The second person in People of the Century is Emmeline Pankhurst. I thought you might like some of the quotes from the chapter written by Marina Warner, a British writer.
Women were battered in demonstrations and, on hunger strikes, brutally force-fed in prison. When these measures risked taking lives, the famous Cat and Mouse Act was passed ...a dangerously weakened hunger striker would be released and the rearrested when strong enough to continue her sentence......Mrs Pankhurst, age 54 in 1912, went to prison 12 times that year. No wonder she railed, "The militancy of men, through all the centuries, has drenched the word with blood.

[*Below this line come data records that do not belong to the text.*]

| formula | space group | system | functional | remark | work function [eV] | measured |
|---|---|---|---|---|---|---|
| orthorhombic ZnPdIrCa2(100) | Imm2 | 8.3 Å thin film | optB88-vdW | - | 2.75 | - |
| orthorhombic NiRu6Ta5(001) | Immm | 12.8 Å thin film | DFT-r2SCAN | - | 4.75 | - |
| trigonal ZnPt2Ge2(0001) | P-3m1 | 10.3 Å thin film | r2SCAN+SOC | doubtful | 4.75 | - |
| orthorhombic Nb2ZrC3(010) | Immm | 4.5 Å thin film | optB88-vdW | - | 3.52 | - |
| tetragonal PtIr5(110) | P4/mmm | 5.8 Å thin film | DFT-r2SCAN | - | 5.49 | - |
| hexagonal BiSnTi4N2(11-20) | P-6m2 | 4.8 Å thin film | AM05 | - | 3.33 | - |
| La2Ir | - | (10-10) film, about 11 Å thick | PBEsol+SOC | - | 2.58 | - |
| trigonal WNbHfC3(11-20) | P3m1 | 4.7 Å thin film | DFT-PBEsol | - | 4.07 | - |
| tetragonal Ga2BaGe2(100) | I4/mmm | 8.9 Å thin film | HSE12s | - | 3.84 | - |
| rhombohedral Ni3PdSc4(10-10) | R-3m | 5.2 Å thin film | DFT-HSE06 | - | 3.25 | - |
| tetragonal SnTi2(001) | I4/mmm | 4.5 Å thin film | r2SCAN+SOC | - | 3.36 | - |
| CuNi2Co2 | - | (10-10)-oriented film, approximately 8 Å thick, indexed in the ordered unit cell, with Ir on the outermost Ni sites | HSE12s | doubtful | 4.38 | - |
| orthorhombic AlCoTi(001) | Cmcm | 10.0 Å thin film | DFT (LDA) | - | 3.90 | - |
| monoclinic Pt2IrMo3(001) | P2/m | 13.3 Å thin film | DFT (LDA) | - | 5.20 | - |
| orthorhombic MoW6Ta5(001) | Immm | 13.5 Å thin film | DFT-PBEsol | - | 4.81 | - |
| Fe2GeSi | P4/mmm | (110) surface, 9.9 Å film | DFT-r2SCAN | - | 4.79 | - |
| tetragonal HfGeS(100) | P4/nmm | 9.0 Å thin film | DFT-HSE06 | - | 4.51 | - |
| CoFe3Mn | - | (010)-oriented film, approximately 8 Å thick, indexed in the ordered unit cell, with Pd on the outermost Mn sites | DFT-PBEsol | - | 4.97 | - |
| Zr2TiIr2In3 | Amm2 | (010) surface, 19.3 Å film | DFT-PBEsol | - | 3.93 | - |
| Ag9Cu | P4/m | (110) surface, 4.5 Å film | SCAN+rVV10 | doubtful: the k-mesh, or the interpolation on it, may be too coarse | 4.21 | - |
| Al3Zr2 | - | (110)-oriented film, ~9 Å thick ({210} of the parent cubic lattice) | DFT-HSE06 | - | 3.64 | - |
| CuAu5Sn4 | I4 | (110) surface, 11.8 Å film | DFT-PBEsol | - | 4.37 | - |
| cubic AlPtFeHf(110) | F-43m | 6.6 Å thin film | mBEEF | - | 4.50 | - |
| Zr4AuGe | P4/mcc | (101) surface, 8.4 Å film | DFT-PBEsol | - | 3.71 | - |
| tetragonal SnSc2O2(100) | I4/mmm | 7.1 Å thin film | DFT-HSE06 | doubtful | 3.11 | - |
| rhombohedral Rh (rhodium) | R-3m | (0001) slab, 4.4 Å thin film | r2SCAN+SOC | - | 5.18 | Rh (phase not stated): work function 4.8 eV (polycrystal, from Richardson plot, thermionic emission) |
| tetragonal MnCrVTi(110) | P4mm | 10.2 Å thin film | SG4 | - | 4.52 | - |
| rhombohedral CuGePSe(11-20) | R3m | 17.3 Å thin film | OFR2 | - | 4.68 | - |
| Cu5Ag4 | - | (001)-oriented film, thickness ≈ 12 Å, indexed as {531} in the underlying cubic cell, Rh substituted for the outermost Ag | HSE03 | - | 4.45 | - |
| monoclinic InCu2Pd8(001) | C2/m | 11.8 Å thin film | HSEsol | - | 4.84 | - |
| rhombohedral ordered In0.75Ga0.25Te(11-20) | R-3m | 10.7 Å thin film | DFT (LDA) | - | 4.50 | - |
| monoclinic In3Ti4Hf2(100) | C2/m | 13.8 Å thin film | vdW-DF-cx | - | 3.42 | - |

First-principles data

Formula  Method  Remark  Result
iron-cobalt-yttrium metallic glass (60 at.% Fe, 30 at.% Co and 10 at.% Y)  r²SCAN  a learned potential made the glass  density 7.414 g/cm³; mean coordination 12.5; mean bond length 2.668 Å; formation energy 0.0544 eV/atom
a-Sb–Te (11 at.% Sb and 89 at.% Te)  r²SCAN+rVV10  a learned potential made the glass  density 5.867 g/cm³; Young's modulus 20.3 GPa; mean coordination 2.37; mean bond length 2.875 Å; formation energy 0.0941 eV/atom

The militancy of women has harmed no human life save the lives of those who fought the battle of righteousness.
Don't you love victorian rhetoric?
While she was bent on sweeping away the limits of gender, she envisioned society transformed by feminine energies........She wrote, "We want to help women...We want to gain them all the rights and protection that the laws can give them. And, above all, we want the good influence of women to tell to its greatest extent in the social and moral questions of our time. But we cannot do that unless we have the vote and are recognized as citizens and voices to be listened to........we are here, not because we are lawbreakers; we are here in our efforts to become lawmakers." .........Joan of Arc was the suffragists' mascot. Boadicea their goddess, and Mrs Pankhurst the true inheritor of the armed maidens of heroic legend.
Alice Paul worked with the Pankhursts in 1909/10 and was also jailed and forced fed. She then, in 1910, brought that militancy back home and used those tactics of parades and demonstrations here in the U.S., also being arrested and forced fed, until the suffrage amendment was passed in 1920. She organized the first demonstrations ever held in front of the White House.